Work task.
According to the column on the U.S. Constitution below, through what kind of process can the Constitution be amended at any time?

Document text.
Saturday, June 01, 2024
41.0°F

It's our duty to preserve the 'Blessings of Liberty'

by FRANK MIELE/Daily Inter Lake
| August 15, 2010 12:00 AM

Liberals love to call the U.S. Constitution a “living document” — in other words, one that changes through time in order to keep up with the times.

And at one level, they are certainly right. Because the Constitution can be amended at any time through a difficult but manageable process, it can reflect the changing needs of our people.

Unfortunately, what liberals mean by “change” is that an activist judge can force the rest of us to do whatever he or she wants by dint of judicial fiat. If a judge (or ultimately the Supreme Court) says the Constitution allows the government to force you to buy health insurance, then it’s a done deal, regardless of whether the Constitution says so or not.

Under such a scenario, the Constitution thus becomes a tool for social engineering rather than a protection against government excess, as it was originally intended.

What is missing from this liberal formula of constitutional re-interpretation is an acknowledgment that the Constitution is an “immortal document” as well as a “living” one — and that it enshrines principles that are true not just for one time but for all times.

Listed entries.
{"compound": "amorphous mixed oxide of indium, gallium and zinc in the atomic proportions 1:2:1", "system": "O atom (bonded to 1 In, 1 Ga and 1 Zn; 2.58 Å from the defect) at an O vacancy (charge 0; the missing O was bonded to 1 In and 2 Ga; nearest metals In at 1.6 Å, Ga at 1.7 Å, Ga at 2.9 Å, In at 3.1 Å and Zn at 3.4 Å)", "method": "DFT (r2SCAN)", "remark": "not checked against measurements; a learned potential made the glass; includes a lasting rearrangement of the glass; with the core hole its sign may differ", "O 1s binding energy shift in the initial-state approximation, relative to the O mean in the pristine film [eV]": -0.12, "initial-state ΔBE(O 1s) vs. the same atom without the defect [eV]": 0.16}
{"compound": "amorphous InGaZnO4", "system": "O atom (bonded to 3 In; 2.99 Å from the defect) at an O vacancy holding one H (charge -1; as H on metal; the missing O was bonded to 1 In, 1 Ga and 2 Zn; nearest metals Ga at 1.7 Å, Zn at 2.0 Å, Zn at 2.4 Å, In at 3.1 Å and Ga at 3.2 Å)", "method": "DFT (r2SCAN)", "remark": "not checked against measurements; a learned potential made the glass; it may ionize in a larger cell; metals trap two of the electrons, and in HSE06 such forms are almost never as stable as charge +1; without the cell's charged background, about 0.2 eV higher per unit of positive charge; with the core hole its sign may differ", "O 1s binding energy shift in the initial-state approximation, relative to the O mean in the pristine film [eV]": -0.57, "initial-state ΔBE(O 1s) vs. the same atom without the defect [eV]": -0.29}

DFT results

Formula	Symmetry	System	Functional	Result
Ta2NbN3	P-62m	-	r²SCAN	total magnetic moment per atom 0.00 μ_B/atom
tetragonal CuBe2BS4	I-42m, tetragonal	temperature: 300	HSE06	HSE06 BTE lattice thermal conductivity κL in the best-conducting direction at room temperature 22.08 W/(m·K); κL,avg (300 K, isotopically pure, BTE, HSE06) 21.57 W/(m·K); Γ_4ph/Γ_total of heat-carrying modes (300 K, BTE, HSE06) 6.5 %; mean free path above which phonons carry half of the heat at room temperature (Boltzmann transport, HSE06) 193.7 nm; κL along a at room temperature (HSE06, BTE) 20.70 W/(m·K); phononic thermal conductivity κph parallel to the crystallographic b axis at room temperature from the BTE at the HSE06 level 20.70 W/(m·K)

Simulation summary

1. Bi2Sb2SeTe5, sheet, +3% uniaxial strain along a shortest lattice vector, other dimensions held: DFT (PBEsol) energy difference ΔE with respect to the unstrained lattice 4.904 meV/atom, uniaxial stress (tension positive) 1.744 N/m
2. cubic As1 Nb3 (space group Pm-3n), under +3.38% shear between [001] and [110]: DFT (PBEsol) mean nearest-neighbour (NN) spacing 2.610 Å, shortest As–X distance (X in the first shell) 2.816 Å, maximum distance from As to its first-shell neighbors 2.867 Å
3. monoclinic B6 N1 P5 (space group Cm), under +4.5% shear between [100] and [010]: DFT (PBEsol) conduction-band effective mass 0.36 m₀
4. orthorhombic C1 N2 Ta3 (space group Amm2), uniaxial [100] strain of +0.8%: DFT (PBEsol) cell volume per atom 11.5 Å3/atom
5. GeSi2O6 (space group C222), -0.5% uniaxial strain along [001]: PBE0 computed Eg^dir 7.479 eV
6. orthorhombic Ag1 Ca1 O2 (space group Cmme): DFT (PBE) (remark: doubtful: it includes the strain energy of another functional's geometry) formation energy from the elements -1.54 eV per atom
7. rhombohedral Re1 S1 Te1 (space group R3m), +1% equibiaxial strain in (0001): r²SCAN+D3(BJ) strain perpendicular to the (0001) plane -1.063 %
8. rhombohedral Ge1 Pt4 Si3 (space group R3m): MACE-MPA-0 (machine-learned potential) cell volume per atom 15.3 Å3/atom
9. trigonal Ge2 Mg1 O5 Zr1 (space group P3m1), -0.75% equibiaxial strain in (0001): rVV10 mh* (harmonic average over directions) 4.617 m₀, energy difference ΔE with respect to the unstrained lattice 1.324 meV/atom, average in-plane stress (tensile positive) -1.880 GPa
10. monoclinic Al1 As2 Ga1 (space group Cm), -1% equibiaxial strain in (001): DFT (r2SCAN) cell volume per atom 22.5 Å3/atom
11. orthorhombic C1 N2 Ti3 (space group Immm), +2.4% equibiaxial strain in (010): MACE-MPA-0 (machine-learned potential) energy difference ΔE with respect to the unstrained lattice 20.70 meV/atom, average in-plane stress (tensile positive) 13.38 GPa
12. monoclinic Mo1 Se6 Zr2 (space group C2/m): DFT (LDA) (remark: not the ground state; doubtful: it includes the strain energy of another functional's geometry) formation energy from the elements -1.00 eV per atom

Computed values

Within r²SCAN+rVV10, Mn3GaC (Pm-3m) is found to have a volume per atom of 12.4 Å³/atom. Experimentally, it has a volume of 11.83 Å³/atom (diffraction).
Within GGA-PBEsol, FeB-type TiSi (Pnma) is found to have a volume per atom of 14.5 Å³/atom.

First-principles data

| crystal | symmetry | system | functional | valence band maximum below the vacuum level [eV] |
|---|---|---|---|---|
| orthorhombic calcium hafnate(001) slab | - | terminated by 2 O, with O beneath, from the bulk band edges | HSE06 hybrid DFT | 7.07 |
| InAl4S7 | Pmn21 | (100) surface, ending in InS over AlS2, from the bulk band edges | HSE06 hybrid DFT | 6.43 |
| Cs3Au2Br11(010) slab | #14 | Br-terminated, with half a plane of Br, Br, Cs, Br, Br, Au, half a plane of Br and Cs beneath, from the bulk band edges | r2SCAN+rVV10 | 7.60 |
| Ca3Ga2Si3O12(110) slab | #230 | terminated by half a plane of O, with 2 O beneath, from the bulk band edges | r2SCAN meta-GGA | 7.37 |
| C6H6CuN8O4(001) slab | #14 | terminated by N (out of ON2), with N, CH, ON (out of ON2) and N beneath, from the bulk band edges | r2SCAN+rVV10 | 7.10 |
| Ca3Ga2O6(101) slab | #139 | GaO-terminated, with O beneath, from the bulk band edges | r2SCAN meta-GGA | 5.10 |
| VO(AsO4) (vanadyl arsenate) | #62 | (101) face, O-terminated, with V beneath, from the bulk band edges | HSE06 hybrid DFT | 9.38 |
| orthorhombic perovskite calcium titanium oxide(010) slab | - | CaO-terminated, with O beneath, from the bulk band edges | r2SCAN meta-GGA | 4.43 |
Simulation summary

r2SCAN run on Sn₂SiGe₃Se₁₂ (space group P1) finished: mixing enthalpy with respect to C2/c SnGe₂Se₆ and C2/c SnSi₂Se₆ = -0.384 meV per atom
r2SCAN run on Y5AsSb4 (space group I4/mmm), (110) surface, 12.1 Å film finished: DOS within ~0.2 eV of E_F = 0.085 states/eV per atom
MS-PBEl run on Sc₈Si₄CN (space group Cmmm) (remark: doubtful: it includes the strain energy of another functional's geometry) finished: enthalpy of formation = -0.83 eV per atom
PBEsol run on TbGa₆ (space group P4/nbm), Si at the Ga position (Si(Ga)) (5-fold site), 1 in 24 finished: a = 5.853 angstrom, c lattice constant = 7.512 angstrom, average distance from the dopant site to its 5 nearest neighbors = 2.562 angstrom, lattice volume change on a per-atom basis = -0.282 %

formula	method	O-P bond length in the transition state (breaking bond) [Å]	modulus of the imaginary harmonic frequency of the transition structure on a rigid slab [cm⁻¹]	Bader charge on the adsorbate in the transition state (net) [e]	ΔZPE‡ (forward) [eV]
the reaction PF2O* → PF2* + O* on Rh(111)	rev-vdW-DF2	2.11	306	-0.50	-0.05
PO* + * → O* + P* on Ir(211), with * a surface site	rev-vdW-DF2	2.08	216	-0.36	-0.03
First-principles data

compound & space group & method & remark & formation enthalpy [eV per atom] \\
\hline
Zr4C3S & Cmmm & mBEEF & doubtful: it includes the strain energy of another functional's geometry & -1.12 \\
First-principles data

## bcc elemental iron (Im-3m), +3% isotropic strain within the (001) plane
GGA-PBEsol results
net magnetic moment: 2.21 μB/atom
experiment: unstrained Fe (Im-3m): saturation moment per atom = 2.22 μB (bulk)

## Zr2HfNb2N5 (R3m)
WC results
remark: doubtful
density of states within about 0.2 eV of the Fermi level: 0.312 states/eV per atom

## GaAlAs2 (Pm)
GFN1-xTB (tight binding) results
energy relative to the Cm order: -1.643 meV/atom

## cubic gallium(III) antimonide
LDA results
volume: 27.8 Å³/atom

## NiCuAl (P3m1)
MACE-MPA-0 (machine-learned potential) results
formation energy: -0.16 eV/atom

## CdB2I8 (P-3m1), on the lattice of MgB2I8
HSE06@PBE results
calculated smallest direct gap: 1.281 eV

## BiSbSTe2, isolated sheet, under an in-plane biaxial strain of +4.5%
GGA-PBE results
lowest optical phonon at the zone centre (negative if imaginary): 37.29 cm⁻¹

## Cd2ZnN2 (I4/mmm)
GGA-PBEsol results
density of states within about 0.2 eV of the Fermi level: 0.096 states/eV per atom

## La2Au4AgGa (R-3m)
RPBE+D3 results
remark: doubtful: it includes the strain energy of another functional's geometry
formation energy: -0.71 eV/atom

## CdHg2S3 (C222)
MACE-MPA-0 (machine-learned potential) results
shear modulus (Hill average): 14.95 GPa
Young's modulus (Hill average): 40.74 GPa

## Cs4BiTaCl12 (P-3m1)
PW91 results
calculated band gap: 1.26 eV

## SnSi2Ge3 (P3m1), uniaxial [1-100] strain of -1.5%
GFN1-xTB (tight binding) results
volume: 24.7 Å³/atom

## Mn2P2S3Se3 (R3)
HSE results
calculated smallest direct gap: 2.598 eV
largest spin moment on one atom: 4.463 μB
experiment: MnPS1.5Se1.5 (alloy, layered rhombohedral, MnPSe3 type, R-3): ordered moment = 4.37 μB (for Mn, 15 K, neutron magnetic PDF)

## ZrTa2N3 (C2/m)
GGA-PBE results
lattice constant a: 13.79 Å
lattice constant b: 3.168 Å
lattice constant c: 6.316 Å
density: 12.24 g/cm³
mean distance to the nearest neighbour: 2.202 Å
β of the conventional cell: 103.2 °

## Mo2S3Se, isolated sheet, keeping the Sn2S3Se lattice
LDA results
mean distance to the nearest neighbour: 2.442 Å
height between the outermost atoms: 3.195 Å
mean distance from the Mo site to its 6 nearest neighbours: 2.505 Å

## Sc4GaN5 (C2/m)
GGA-PBEsol results
remark: without LO-TO splitting
highest zone-center phonon frequency: 619 cm-1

Exercise response.
A difficult but manageable process.